Phase transition of manganese (oxyhydr)oxides nanofibers and their applications to lithium ion batteries and separation membranes

Mn5O8, MnO2, Mn2O3 nanofibers were obtained by annealing β-MnOOH nanofibers. Through β-MnOOH treated under hydrothermal conditions γ-MnOOH nanowires that were 40–100 nm in diameter and a few micrometres in length were derived. High resolution transmission electron microscopy (HRTEM) revealed that synchronous "oriented attachment" and dissolution–recrystallization mechanisms were both involved in the transition between these two manganese oxyhydroxides. Lithium ion battery performance of Mn5O8 nanofibers is presented for the first time in this work. Manganese oxides showed a great improvement in lithium storage (almost four times) compared to their corresponding bulk counterparts. The differences in lithium ion battery performance of these oxides are discussed based on their crystal structures.
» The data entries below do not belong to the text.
Simulation summary

Q: What does r2SCAN, for the best-conducting or the mean polarisation give for T2-Ta<sub>5</sub>SiB<sub>2</sub> (remark: above a zero of ε1 at 0.64 eV that is too damped to count)?
A: The lowest plasmon excitation energy (polarization-averaged or polarized along the best-conducting direction) is 22.53 eV.

Task: estimate the r2SCAN, for the best-conducting or the mean polarisation result for Ca3GaN [Pm-3m] (remark: above a zero of ε1 at 1.50 eV that is too damped to count).
Answer: lowest plasmon excitation energy (polarization-averaged or polarized along the best-conducting direction) 7.02 eV

Q: What does PBEsol, for the best-conducting or the mean polarisation give for MgZrS<sub>2</sub> [P4/mmm, #123] (wavelength: 633, thickness: 10)?
A: The lowest plasmon excitation energy (polarization-averaged or polarized along the best-conducting direction) is 2.90 eV.

Task: estimate the r2SCAN+rVV10, for the best-conducting or the mean polarisation result for Nb<sub>6</sub>PdPt [Pm-3, #200].
Answer: lowest plasmon excitation energy (polarization-averaged or polarized along the best-conducting direction) 14.10 eV

Task: estimate the PBEsol, for the best-conducting or the mean polarisation result for Mg<sub>3</sub>Pd<sub>3</sub>SnSb<sub>2</sub> [P3m1, #156] (wavelength: 633, thickness: 10).
Answer: lowest plasmon excitation energy (polarization-averaged or polarized along the best-conducting direction) 2.17 eV

Task: estimate the r2SCAN, for the best-conducting or the mean polarisation result for SbP [Fm-3m, #225].
Answer: lowest plasmon excitation energy (polarization-averaged or polarized along the best-conducting direction) 5.50 eV

Q: What does r2SCAN, for the best-conducting or the mean polarisation give for MgAuAl [F-43m]?
A: The lowest plasmon excitation energy (polarization-averaged or polarized along the best-conducting direction) is 2.98 eV.

Task: estimate the PBEsol, for the best-conducting or the mean polarisation result for SrIn<sub>4</sub> [I4/mmm, #139] (wavelength: 300, thickness: 10).
Answer: lowest plasmon excitation energy (polarization-averaged or polarized along the best-conducting direction) 10.58 eV

Q: What does r2SCAN, for the best-conducting or the mean polarisation give for SrMgBiSb [P4/nmm]?
A: The lowest plasmon excitation energy (polarization-averaged or polarized along the best-conducting direction) is 1.83 eV.

Task: estimate the r2SCAN, for the best-conducting or the mean polarisation result for Li2PbSn2 [Cmmm].
Answer: lowest plasmon excitation energy (polarization-averaged or polarized along the best-conducting direction) 13.14 eV

Task: estimate the r2SCAN, for the best-conducting or the mean polarisation result for MgGaGe [P4/nmm, #129].
Answer: lowest plasmon excitation energy (polarization-averaged or polarized along the best-conducting direction) 14.19 eV

Task: estimate the r2SCAN, for the best-conducting or the mean polarisation result for PtIn2 [Fm-3m] (remark: above a zero of ε1 at 2.61 eV that is too damped to count).
Answer: lowest plasmon excitation energy (polarization-averaged or polarized along the best-conducting direction) 12.91 eV

Task: estimate the r2SCAN, for the best-conducting or the mean polarisation result for CaMgP<sub>2</sub> [R-3m, #166] (remark: above a zero of ε1 at 3.87 eV that is too damped to count).
Answer: lowest plasmon excitation energy (polarization-averaged or polarized along the best-conducting direction) 15.83 eV

Task: estimate the r2SCAN, for the best-conducting or the mean polarisation result for NaCl-type ZrS.
Answer: lowest plasmon excitation energy (polarization-averaged or polarized along the best-conducting direction) 4.12 eV

Q: What does r2SCAN+rVV10, for the best-conducting or the mean polarisation give for TlPbTe<sub>2</sub>Cl<sub>2</sub> [Cmcm, #63]?
A: The lowest plasmon excitation energy (polarization-averaged or polarized along the best-conducting direction) is 2.34 eV.

Task: estimate the PBEsol, for the best-conducting or the mean polarisation result for Sr<sub>2</sub>In [I4/mmm, #139] (wavelength: 555, thickness: 10).
Answer: lowest plasmon excitation energy (polarization-averaged or polarized along the best-conducting direction) 9.07 eV

Q: What does PBE, for the best-conducting or the mean polarisation give for Y<sub>2</sub>HgZn<sub>3</sub> [P6/mmm, #191] (wavelength: 633, thickness: 10)?
A: The lowest plasmon excitation energy (polarization-averaged or polarized along the best-conducting direction) is 12.94 eV.

Q: What does r2SCAN+rVV10, for the best-conducting or the mean polarisation give for PtTeI [P4<sub>2</sub>/mmc, #131]?
A: The lowest plasmon excitation energy (polarization-averaged or polarized along the best-conducting direction) is 18.12 eV.

Task: estimate the r2SCAN, for the best-conducting or the mean polarisation result for AgIBr [P-1, #2] (wavelength: 700, thickness: 10).
Answer: lowest plasmon excitation energy (polarization-averaged or polarized along the best-conducting direction) 3.10 eV

Task: estimate the r2SCAN, for the best-conducting or the mean polarisation result for ZrSiSe [P4/nmm, #129] (remark: above a zero of ε1 at 1.48 eV that is too damped to count).
Answer: lowest plasmon excitation energy (polarization-averaged or polarized along the best-conducting direction) 19.61 eV

Q: What does r2SCAN, for the best-conducting or the mean polarisation give for BaRu<sub>2</sub>Ge<sub>2</sub> [Fddd, #70]?
A: The lowest plasmon excitation energy (polarization-averaged or polarized along the best-conducting direction) is 12.25 eV.

Q: What does r2SCAN, for the best-conducting or the mean polarisation give for BaMgHg [P4/nmm, #129]?
A: The lowest plasmon excitation energy (polarization-averaged or polarized along the best-conducting direction) is 7.35 eV.

Task: estimate the PBEsol, for the best-conducting or the mean polarisation result for CaPd<sub>3</sub>P [Pm-3m, #221] (wavelength: 800, thickness: 10) (remark: above a zero of ε1 at 1.53 eV that is too damped to count).
Answer: lowest plasmon excitation energy (polarization-averaged or polarized along the best-conducting direction) 11.32 eV

Q: What does r2SCAN, for the best-conducting or the mean polarisation give for HfZrAsI<sub>2</sub> [P3m1, #156] (wavelength: 633, thickness: 10)?
A: The lowest plasmon excitation energy (polarization-averaged or polarized along the best-conducting direction) is 18.59 eV.

Q: What does PBEsol, for the best-conducting or the mean polarisation give for PdCu<sub>4</sub>Ga<sub>2</sub> [R-3m, #166] (wavelength: 800, thickness: 10) (remark: above a zero of ε1 at 3.01 eV that is too damped to count)?
A: The lowest plasmon excitation energy (polarization-averaged or polarized along the best-conducting direction) is 14.22 eV.

Q: What does r2SCAN, for the best-conducting or the mean polarisation give for ScTiNi<sub>2</sub>Si<sub>2</sub> [P2<sub>1</sub>/m, #11]?
A: The lowest plasmon excitation energy (polarization-averaged or polarized along the best-conducting direction) is 18.07 eV.

Q: What does r2SCAN+rVV10, for the best-conducting or the mean polarisation give for Mg<sub>2</sub>Pt<sub>3</sub>CuBi<sub>3</sub> [P3m1, #156] (remark: above a zero of ε1 at 2.07 eV that is too damped to count)?
A: The lowest plasmon excitation energy (polarization-averaged or polarized along the best-conducting direction) is 14.07 eV.

Task: estimate the r2SCAN+rVV10, for the best-conducting or the mean polarisation result for Li<sub>6</sub>Al<sub>5</sub>H<sub>5</sub> [R-3m, #166] (wavelength: 633, thickness: 10).
Answer: lowest plasmon excitation energy (polarization-averaged or polarized along the best-conducting direction) 15.24 eV

Task: estimate the r2SCAN, for the best-conducting or the mean polarisation result for CaGeAs [Cmcm, #63].
Answer: lowest plasmon excitation energy (polarization-averaged or polarized along the best-conducting direction) 14.26 eV

Task: estimate the r2SCAN, for the best-conducting or the mean polarisation result for LuRu<sub>3</sub>C [Pm-3m, #221].
Answer: lowest plasmon excitation energy (polarization-averaged or polarized along the best-conducting direction) 12.83 eV

Q: What does PBEsol, for the best-conducting or the mean polarisation give for MgCuSn [P4/nmm, #129] (wavelength: 633, thickness: 10)?
A: The lowest plasmon excitation energy (polarization-averaged or polarized along the best-conducting direction) is 13.32 eV.

Task: estimate the r2SCAN, for the best-conducting or the mean polarisation result for SrRhGe<sub>3</sub> [I4mm, #107].
Answer: lowest plasmon excitation energy (polarization-averaged or polarized along the best-conducting direction) 15.35 eV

We propose that the interplanar trigonal prisms in Mn5O8 might hinder the movement of lithium ions, while they could diffuse freely in the tunnels formed by MnO6 octahedra in MnO2. Fibrous membranes were prepared from γ-MnOOH nanowires. By a deep filter mechanism, the membrane had a 93% rejection for 100 nm particles and 70% for 30 nm particles at a flux of 11000 L m−2 h−1 bar−1.